The department store launches ‘Material World’ project’, turning its focus towards sustainable textile development as well as the brands driving a new material revolution
“We are a shop selling ‘stuff’, so let’s take a closer look at the very materiality that makes it.” These are the words of Selfridges’ creative director Linda Hewson, just one of many influential figures within the fashion industry questioning the origins and ethics of the clothing we consume. Last year the retailer’s ‘Bright New Things’ initiative spotlighted innovative designers creating aesthetic brilliance through sustainable working processes; this year Selfridges is going further still with its ‘Material World’ project, which launches on Monday.
Conceived as an in-depth examination of sustainable textile development and the various obstacles halting its progress, the project will hone in on eight specific fabrics including leather, denim, plastic and linen. Each material will be represented by a designer or label renowned for their visionary work with that fabric in particular; the idea is to create an immersive ‘Material World’ showcasing an array of forward-thinking creatives committed to the cause of a sustainable fashion future.
Not only will this world become a physical reality in the windows of Selfridges’ Oxford Street flagship, it will develop online throughout a series of personal product stories. “We want to invite customers and the industry to re-fashion the way we think about our clothes, and how we talk about sustainability”, explains Hewson.
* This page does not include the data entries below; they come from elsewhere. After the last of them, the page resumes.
Relaxed surfaces of La3BiO3 (C2/m)

Miller indices refer to the conventional cell with roughly a = 13.8 Å, b = 4.1 Å, c = 12.2 Å, beta = 117.7°. A slab's termination, or an adsorbate's site, needn't be the most stable one. Unless it was free, the lattice is the bulk crystal's, which may come from another functional.

A (100) slab (4 Bi, 12 La and 12 O atoms), relaxed in r2SCAN:
28
Lattice="4.1637 0 0 0 12.4086 0 0 0 26.3162" pbc="T T F"
O 0 2.363 7.978
Bi 2.082 7.581 8.541
La 0 4.693 8.641
La 0 10.197 8.639
La 2.082 1.598 8.767
O 2.082 11.425 8.951
O 2.082 3.868 9.402
O 0 5.229 10.922
O 0 10.017 10.976
La 0 7.523 11.343
La 2.082 11.203 11.499
Bi 0 1.427 11.623
La 2.082 4.348 11.742
O 2.082 7.046 12.468
O 2.082 11.058 13.848
La 2.082 1.347 14.574
Bi 0 4.269 14.693
La 2.082 6.901 14.817
La 0 10.581 14.973
O 0 8.087 15.34
O 0 0.466 15.395
O 2.082 1.827 16.914
O 2.082 6.679 17.366
La 2.082 4.098 17.549
La 0 1.002 17.675
La 0 7.907 17.678
Bi 2.082 10.523 17.775
O 0 3.332 18.339

A (31-2) slab (8 Bi, 24 La and 24 O atoms), relaxed in r2SCAN:
56
Lattice="9.3599 0 0 0.6468 11.099 0 0 0 27.52" pbc="T T F"
O 1.963 7.043 8.522
O 2.948 3.014 8.56
O 0.522 0.092 8.758
Bi 5.921 8.251 8.837
Bi 6.992 3.336 8.906
La 8.364 10.537 9.146
La 0.753 2.444 9.186
La 3.29 5.355 9.247
La 9.15 6.537 9.223
La 2.492 9.246 9.277
La 4.309 1.557 9.368
O 1.147 4.731 9.963
O 9.621 8.819 10.005
O 3.689 11.051 10.637
O 7.642 10.741 11.355
O 0.332 2.213 11.483
O 8.681 6.424 11.484
La 5.455 9.761 11.887
Bi 3.1 7.286 12.134
La 7.422 1.95 12.166
Bi 4.178 3.171 12.217
La 6.461 5.887 12.188
La 0.703 4.641 12.308
La 9.066 8.673 12.317
La 1.843 0.751 12.564
O 7.848 4.11 13.017
O 6.849 8.239 13.044
O 0.877 10.398 13.658
O 4.22 10.562 13.862
O 6.961 1.622 14.476
O 5.962 5.75 14.503
La 2.607 9.11 14.956
La 4.744 1.188 15.203
La 3.748 5.219 15.212
La 7.349 3.974 15.332
Bi 9.632 6.69 15.303
Bi 1.35 2.575 15.386
La 6.388 7.911 15.354
La 8.355 0.1 15.633
O 5.129 3.436 16.036
O 4.118 7.648 16.037
O 6.815 10.218 16.165
O 1.408 9.908 16.883
O 4.189 1.042 17.515
O 3.303 5.129 17.557
La 1.958 0.614 18.243
La 9.501 8.304 18.152
La 4.66 3.323 18.297
La 1.16 4.505 18.272
La 3.697 7.416 18.334
La 6.093 10.423 18.374
Bi 6.818 6.525 18.614
Bi 7.889 1.609 18.683
O 3.928 9.769 18.762
O 2.487 2.818 18.998
O 1.502 6.846 18.96

A (20-3) slab (12 Bi, 36 La and 36 O atoms), relaxed in r2SCAN with the first 30 atoms held:
84
Lattice="8.3275 0 0 -2.0819 18.4789 0 0 0 27.9489" pbc="T T F"
Bi 2.082 13.733 11.923
Bi 6.246 13.733 11.923
O 2.082 1.81 12.28
O 6.246 1.81 12.28
La 0 16.457 12.393
La 4.164 16.457 12.393
La 2.082 4.341 12.956
La 6.246 4.341 12.956
O 2.082 17.451 13.067
O 6.246 17.451 13.067
O 2.082 6.664 13.261
O 6.246 6.664 13.261
La 0 1.295 13.372
La 4.164 1.295 13.372
La 0 7.658 13.935
La 4.164 7.658 13.935
O 0 3.826 14.048
O 4.164 3.826 14.048
Bi 2.082 10.382 14.405
Bi 6.246 10.382 14.405
O 0 15.699 14.607
O 4.164 15.699 14.607
La 0 13.328 14.859
La 4.164 13.328 14.859
La 2.082 16.423 15.572
La 6.246 16.423 15.572
O 2.082 14.053 15.824
O 6.246 14.053 15.824
Bi 2.082 0.89 16.026
Bi 6.246 0.89 16.026
Bi -0.001 8.305 7.881
La 1.958 10.846 8.398
La 6.369 10.848 8.398
O 2.096 14.921 8.42
O 6.232 14.916 8.416
O 4.163 11.697 8.818
La 2.108 17.215 8.947
La 6.219 17.21 8.933
O 0.001 11.876 9.015
La 4.163 14.125 9.216
La 0.001 14.241 9.273
O -0.003 0.908 9.752
O 4.166 0.91 9.778
O -0.003 16.717 9.852
O 4.166 16.667 9.878
La 2.077 2.044 9.975
La 6.25 2.059 9.967
Bi 0.003 4.708 10.296
Bi 4.16 4.776 10.252
O 2.135 10.062 10.463
O 6.192 10.062 10.463
La 2.016 7.612 10.762
La 6.312 7.612 10.761
La 0 10.778 11.518
La 4.164 10.769 11.529
O 4.164 8.374 11.643
O 0 8.409 11.737
O 0 7.339 16.378
La 4.164 3.589 16.461
La 0.001 3.69 16.462
O 4.163 7.374 16.494
La -0.002 10.02 17.131
La 4.165 9.968 17.073
O 2.142 4.545 17.203
O 6.186 4.543 17.203
O 4.17 12.362 17.34
O -0.006 12.363 17.352
La 1.991 6.978 17.552
La 6.336 6.975 17.551
O 2.086 9.292 17.889
O 6.241 9.287 17.89
La 2.092 13.421 17.987
La 6.236 13.445 17.993
O 0.001 2.647 18.58
Bi 0.025 16 18.55
Bi 4.139 16.002 18.552
O 4.164 2.909 18.806
La 0.001 0.308 18.985
La 4.163 0.415 19.027
La 1.987 3.386 19.494
La 6.341 3.384 19.494
O 2.067 1.156 19.859
O 6.261 1.155 19.858
Bi 0 6.077 20.096

Relaxed structures: In3GaAs2Sb2

A uniaxial stress strained In3GaAs2Sb2 along [010]. Positive strain is tensile. Indices refer to the conventional cell of the ordered crystal (Pmm2). On the tetragonal axes of the simpler crystal in which Ga and In aren't told apart, [010] is of the type <100>. The atoms and the rest of the lattice relaxed, so that the only stress is the imposed one.

In3GaAs2Sb2 (Pmm2), relaxed in r2SCAN (VASP):
{"group": "Pmm2", "cell": {"a": 4.389, "b": 4.413, "c": 12.499}, "sites": [["As", "1c", 0.5, 0, 0.3704], ["As", "1c", 0.5, 0, 0.8875], ["Ga", "1a", 0, 0, 0.9925], ["In", "1a", 0, 0, 0.4916], ["In", "1d", 0.5, 0.5, 0.2508], ["In", "1d", 0.5, 0.5, 0.767], ["Sb", "1b", 0, 0.5, 0.1116], ["Sb", "1b", 0, 0.5, 0.6286]]}

In3GaAs2Sb2 (Pmm2), relaxed in LDA (CP2K):
{"group": "Pmm2", "cell": {"a": 4.346, "b": 4.357, "c": 12.331}, "sites": [["As", "1c", 0.5, 0, 0.3706], ["As", "1c", 0.5, 0, 0.8877], ["Ga", "1a", 0, 0, 0.9924], ["In", "1a", 0, 0, 0.4917], ["In", "1d", 0.5, 0.5, 0.2502], ["In", "1d", 0.5, 0.5, 0.7666], ["Sb", "1b", 0, 0.5, 0.1119], ["Sb", "1b", 0, 0.5, 0.6289]]}

In3GaAs2Sb2 (Pmm2), -1% uniaxial strain along [010], relaxed in r2SCAN (VASP):
{"group": "Pmm2", "cell": {"a": 4.37, "b": 4.392, "c": 12.556}, "sites": [["As", "1b", 0, 0.5, 0.1121], ["As", "1b", 0, 0.5, 0.6291], ["Ga", "1a", 0, 0, 0.0078], ["In", "1a", 0, 0, 0.5089], ["In", "1d", 0.5, 0.5, 0.2335], ["In", "1d", 0.5, 0.5, 0.7497], ["Sb", "1c", 0.5, 0, 0.3709], ["Sb", "1c", 0.5, 0, 0.8879]]}

In3GaAs2Sb2 (Pmm2), -1% uniaxial strain along [010], relaxed in PBEsol (GPAW):
{"group": "Pmm2", "cell": {"a": 4.345, "b": 4.379, "c": 12.456}, "sites": [["As", "1b", 0, 0.5, 0.1126], ["As", "1b", 0, 0.5, 0.6288], ["Ga", "1a", 0, 0, 0.008], ["In", "1a", 0, 0, 0.5089], ["In", "1d", 0.5, 0.5, 0.2341], ["In", "1d", 0.5, 0.5, 0.7498], ["Sb", "1c", 0.5, 0, 0.3708], ["Sb", "1c", 0.5, 0, 0.8871]]}

In3GaAs2Sb2 (Pmm2), -1% uniaxial strain along [010], relaxed in LDA (CP2K):
{"group": "Pmm2", "cell": {"a": 4.315, "b": 4.35, "c": 12.388}, "sites": [["As", "1b", 0, 0.5, 0.1119], ["As", "1b", 0, 0.5, 0.629], ["Ga", "1a", 0, 0, 0.0079], ["In", "1a", 0, 0, 0.5088], ["In", "1d", 0.5, 0.5, 0.2339], ["In", "1d", 0.5, 0.5, 0.7503], ["Sb", "1c", 0.5, 0, 0.3706], ["Sb", "1c", 0.5, 0, 0.8877]]}

In3GaAs2Sb2 (Pmm2), -0.5% uniaxial strain along [010], relaxed in r2SCAN (VASP):
{"group": "Pmm2", "cell": {"a": 4.39, "b": 4.392, "c": 12.528}, "sites": [["As", "1c", 0.5, 0, 0.3706], ["As", "1c", 0.5, 0, 0.8876], ["Ga", "1a", 0, 0, 0.9923], ["In", "1a", 0, 0, 0.4914], ["In", "1d", 0.5, 0.5, 0.2506], ["In", "1d", 0.5, 0.5, 0.7668], ["Sb", "1b", 0, 0.5, 0.1118], ["Sb", "1b", 0, 0.5, 0.6288]]}

In3GaAs2Sb2 (Pmm2), -0.5% uniaxial strain along [010], relaxed in PBEsol (GPAW):
{"group": "Pmm2", "cell": {"a": 4.367, "b": 4.373, "c": 12.428}, "sites": [["As", "1b", 0, 0.5, 0.1129], ["As", "1b", 0, 0.5, 0.629], ["Ga", "1a", 0, 0, 0.0076], ["In", "1a", 0, 0, 0.5085], ["In", "1d", 0.5, 0.5, 0.2339], ["In", "1d", 0.5, 0.5, 0.7494], ["Sb", "1c", 0.5, 0, 0.3712], ["Sb", "1c", 0.5, 0, 0.8874]]}

In3GaAs2Sb2 (Pmm2), -0.5% uniaxial strain along [010], relaxed in LDA (CP2K):
{"group": "Pmm2", "cell": {"a": 4.336, "b": 4.35, "c": 12.356}, "sites": [["As", "1b", 0, 0.5, 0.112], ["As", "1b", 0, 0.5, 0.6292], ["Ga", "1a", 0, 0, 0.0078], ["In", "1a", 0, 0, 0.5086], ["In", "1d", 0.5, 0.5, 0.2337], ["In", "1d", 0.5, 0.5, 0.7501], ["Sb", "1c", 0.5, 0, 0.3708], ["Sb", "1c", 0.5, 0, 0.8879]]}

In3GaAs2Sb2 (Pmm2), +0.5% uniaxial strain along [010], relaxed in r2SCAN (VASP):
{"group": "Pmm2", "cell": {"a": 4.389, "b": 4.436, "c": 12.465}, "sites": [["As", "1c", 0.5, 0, 0.3702], ["As", "1c", 0.5, 0, 0.8873], ["Ga", "1a", 0, 0, 0.9926], ["In", "1a", 0, 0, 0.4918], ["In", "1d", 0.5, 0.5, 0.251], ["In", "1d", 0.5, 0.5, 0.7672], ["Sb", "1b", 0, 0.5, 0.1114], ["Sb", "1b", 0, 0.5, 0.6284]]}

In3GaAs2Sb2 (Pmm2), +0.5% uniaxial strain along [010], relaxed in PBEsol (GPAW):
{"group": "Pmm2", "cell": {"a": 4.368, "b": 4.411, "c": 12.366}, "sites": [["As", "1c", 0.5, 0, 0.3705], ["As", "1c", 0.5, 0, 0.8866], ["Ga", "1a", 0, 0, 0.9929], ["In", "1a", 0, 0, 0.492], ["In", "1d", 0.5, 0.5, 0.2512], ["In", "1d", 0.5, 0.5, 0.7667], ["Sb", "1b", 0, 0.5, 0.112], ["Sb", "1b", 0, 0.5, 0.6282]]}

In3GaAs2Sb2 (Pmm2), +0.5% uniaxial strain along [010], relaxed in LDA (CP2K):
{"group": "Pmm2", "cell": {"a": 4.34, "b": 4.38, "c": 12.303}, "sites": [["As", "1c", 0.5, 0, 0.3703], ["As", "1c", 0.5, 0, 0.8873], ["Ga", "1a", 0, 0, 0.9927], ["In", "1a", 0, 0, 0.4921], ["In", "1d", 0.5, 0.5, 0.2507], ["In", "1d", 0.5, 0.5, 0.767], ["Sb", "1b", 0, 0.5, 0.1115], ["Sb", "1b", 0, 0.5, 0.6284]]}

In3GaAs2Sb2 (Pmm2), +1% uniaxial strain along [010], relaxed in r2SCAN (VASP):
{"group": "Pmm2", "cell": {"a": 4.388, "b": 4.458, "c": 12.434}, "sites": [["As", "1c", 0.5, 0, 0.37], ["As", "1c", 0.5, 0, 0.8871], ["Ga", "1a", 0, 0, 0.9928], ["In", "1a", 0, 0, 0.492], ["In", "1d", 0.5, 0.5, 0.2512], ["In", "1d", 0.5, 0.5, 0.7675], ["Sb", "1b", 0, 0.5, 0.1112], ["Sb", "1b", 0, 0.5, 0.6281]]}

In3GaAs2Sb2 (Pmm2), +1% uniaxial strain along [010], relaxed in PBEsol (GPAW):
{"group": "Pmm2", "cell": {"a": 4.367, "b": 4.433, "c": 12.333}, "sites": [["As", "1c", 0.5, 0, 0.3703], ["As", "1c", 0.5, 0, 0.8864], ["Ga", "1a", 0, 0, 0.993], ["In", "1a", 0, 0, 0.4922], ["In", "1d", 0.5, 0.5, 0.2514], ["In", "1d", 0.5, 0.5, 0.7669], ["Sb", "1b", 0, 0.5, 0.1118], ["Sb", "1b", 0, 0.5, 0.628]]}

In3GaAs2Sb2 (Pmm2), +1% uniaxial strain along [010], relaxed in LDA (CP2K):
{"group": "Pmm2", "cell": {"a": 4.339, "b": 4.402, "c": 12.27}, "sites": [["As", "1c", 0.5, 0, 0.3701], ["As", "1c", 0.5, 0, 0.8872], ["Ga", "1a", 0, 0, 0.9929], ["In", "1a", 0, 0, 0.4923], ["In", "1d", 0.5, 0.5, 0.2509], ["In", "1d", 0.5, 0.5, 0.7672], ["Sb", "1b", 0, 0.5, 0.1113], ["Sb", "1b", 0, 0.5, 0.6282]]}

In3GaAs2Sb2 (Pmm2), +1% uniaxial strain along [010], other dimensions held, relaxed in r2SCAN (VASP):
{"group": "Pmm2", "cell": {"a": 4.389, "b": 4.458, "c": 12.5}, "sites": [["As", "1c", 0.5, 0, 0.3701], ["As", "1c", 0.5, 0, 0.8871], ["Ga", "1a", 0, 0, 0.9928], ["In", "1a", 0, 0, 0.4921], ["In", "1d", 0.5, 0.5, 0.2512], ["In", "1d", 0.5, 0.5, 0.7673], ["Sb", "1b", 0, 0.5, 0.1113], ["Sb", "1b", 0, 0.5, 0.6281]]}

In3GaAs2Sb2 (Pmm2), +1% uniaxial strain along [010], other dimensions held, relaxed in PBEsol (GPAW):
{"group": "Pmm2", "cell": {"a": 4.368, "b": 4.433, "c": 12.399}, "sites": [["As", "1c", 0.5, 0, 0.3703], ["As", "1c", 0.5, 0, 0.8864], ["Ga", "1a", 0, 0, 0.993], ["In", "1a", 0, 0, 0.4922], ["In", "1d", 0.5, 0.5, 0.2514], ["In", "1d", 0.5, 0.5, 0.7668], ["Sb", "1b", 0, 0.5, 0.1119], ["Sb", "1b", 0, 0.5, 0.628]]}

In3GaAs2Sb2 (Pmm2), +1% uniaxial strain along [010], other dimensions held, relaxed in LDA (CP2K):
{"group": "Pmm2", "cell": {"a": 4.345, "b": 4.402, "c": 12.331}, "sites": [["As", "1c", 0.5, 0, 0.3702], ["As", "1c", 0.5, 0, 0.8871], ["Ga", "1a", 0, 0, 0.9929], ["In", "1a", 0, 0, 0.4923], ["In", "1d", 0.5, 0.5, 0.2509], ["In", "1d", 0.5, 0.5, 0.767], ["Sb", "1b", 0, 0.5, 0.1114], ["Sb", "1b", 0, 0.5, 0.6283]]}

Unfortunately, these campaigns are still as necessary as ever – despite ongoing progress, the lives of garment workers continue to be claimed by factory fires, whereas the issue of environmental protection is still crucial yet frequently ignored. This project looks not only to raise awareness and understanding of these issues by questioning the fashion industry’s supply chain, but also to actively nurture the careers of brands committed to working sustainably. There’s still work to be done, but Selfridges’ ‘Material World’ is once again cementing the company’s reputation as a luxury retailer willing to lead by example.